The class extended over the Christmas and New Year’s holidays. When we reconvened [in January], Margaret was the only participant not present. We started anyway, and about twenty minutes into the session a woman whom I did not recognize entered the room and tood a seat at one of the tables where the participants were sitting. As I usually do in situations like this, I let the discussion continue—interruptions can break the class’s concentration. After a few minutes I realized with a shock who the woman was and whispered to the person next to me, “It’s Margaret.” Simultaneously, I noticed, others were doing the same thing. Margaret’s face was relaxed, and there was a natural dignity in her bearing that had been completely absent before. And when she spoke, as she did presently, her lips did not tremble. The self-pity was gone. To me, her countenance seemed to be illuminated.

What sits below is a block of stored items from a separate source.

crystal, space group, system, functional, result
CoGe, Pnma, "(001) surface, 6.0 Å film", optB86b-vdW, "near-Fermi-level density of states (DOS, window half-width ≈ 0.2 eV) 0.694 states/eV per atom"
Zn2Hg3Cd2Te7, "P1, triclinic", "Au(Hg) (site 3 of 3), site fraction 1/6", r2SCAN+D4, theoretical width of the largest electronic gap close to E_F 0.388 eV; theoretical electronic gap between occupied and empty levels 0.000 eV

Simulation summary

Calculations on SiF4 on the 2×1 reconstructed Si(100) surface terminated by one H per dimer atom (molecular adsorption, coverage 0.85 nm⁻²) with RPBE-D3//r²SCAN+rVV10 (remark: not checked against measurements) yield a binding energy to the surface (negative if bound) of -0.17 eV.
Cs2PdCl4 in P4/mmm
functional: MACE-MPA-0 (machine-learned potential)
formation energy from the elements: -1.5 eV per atom

KRbSn2O3 in R-3m, (0001) in-plane biaxial strain of +1.6%
functional: DFT (LDA)
lowest optical phonon frequency at Γ (imaginary shown as negative): -83.32 cm⁻¹

Sn2Ge3Si3 in Cm
functional: DFT-PBEsol
formation energy from the elements: 0.1 eV per atom

WMoS2Se2 in Pm, (001) in-plane biaxial strain of -4.5%
functional: GLLB-SC
remark: doubtful
electron effective mass m*: 0.42 m_e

compound	case	functional	remark	result
low-density a-InGaZnO4 model with ρ = 5.53 g·cm⁻³	O atom (bonded to 2 In, 1 Ga and 1 Zn; to 1 In, 1 Ga and 1 Zn without the defect; 3.32 Å from the defect) at an O vacancy holding one H (charge -1; as H on metal; the missing O was bonded to 2 In and 1 Ga; nearest metals In at 1.4 Å, In at 2.1 Å, Ga at 2.7 Å, Ga at 3.2 Å and Zn at 3.2 Å)	LAK on r2SCAN geometries	such values missed their lab check; a learned potential made the glass; it may ionize in a larger cell; metals trap two of the electrons, and in HSE06 such forms are almost never as stable as charge +1	quadrupole coupling C_Q of ¹⁷O 4.52 MHz
amorphous multicomponent oxide with In, Ga and Zn cations in a mole ratio of 1:2:1	O atom (bonded to 2 In and 1 Ga; 3.76 Å from the defect) at an O vacancy holding one H (charge +1; as H on metal; the missing O was bonded to 1 In, 1 Ga and 1 Zn; nearest metals Ga at 1.8 Å, In at 2.1 Å, Zn at 2.5 Å, Ga at 2.8 Å and Zn at 3.4 Å)	DFT (r2SCAN)	such values missed their lab check; a learned potential made the glass	quadrupole coupling C_Q of ¹⁷O 5.55 MHz; field-gradient asymmetry η 0.07
amorphous multicomponent oxide with In, Ga and Zn cations in a mole ratio of 2:1:1	O atom (bonded to 2 In, 1 Ga and 1 Zn; 3.89 Å from the defect) at interstitial H (charge -1; as H on metal; nearest metals In at 1.8 Å, Zn at 2.0 Å, In at 2.8 Å, In at 2.9 Å and Ga at 2.9 Å)	LAK on r2SCAN geometries	such values missed their lab check; a learned potential made the glass; usually not the lowest form at this charge	quadrupole coupling C_Q of ¹⁷O 2.46 MHz
amorphous Ga2O3	O atom (bonded to 3 Ga; 3.30 Å from the defect) at an O vacancy (charge +2; the missing O was bonded to 3 Ga; nearest metals Ga at 2.2 Å, Ga at 2.3 Å, Ga at 2.7 Å, Ga at 3.3 Å and Ga at 3.8 Å)	LAK on r2SCAN geometries	such values missed their lab check; a learned potential made the glass	quadrupole coupling C_Q of ¹⁷O 5.21 MHz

She asked to speak, and told us she had taken the train over the holiday to see her mother, whom she had freely forgiven. She told her mother that, more than anything else, she wanted her to have some peace before she died. She asked her mother’s forgiveness for the hatred she had borne toward her through so many years. In the days following her return she often had tender feelings toward her mother, and called and wrote to her.” (Bonds that Make Us Free, p. 296-297)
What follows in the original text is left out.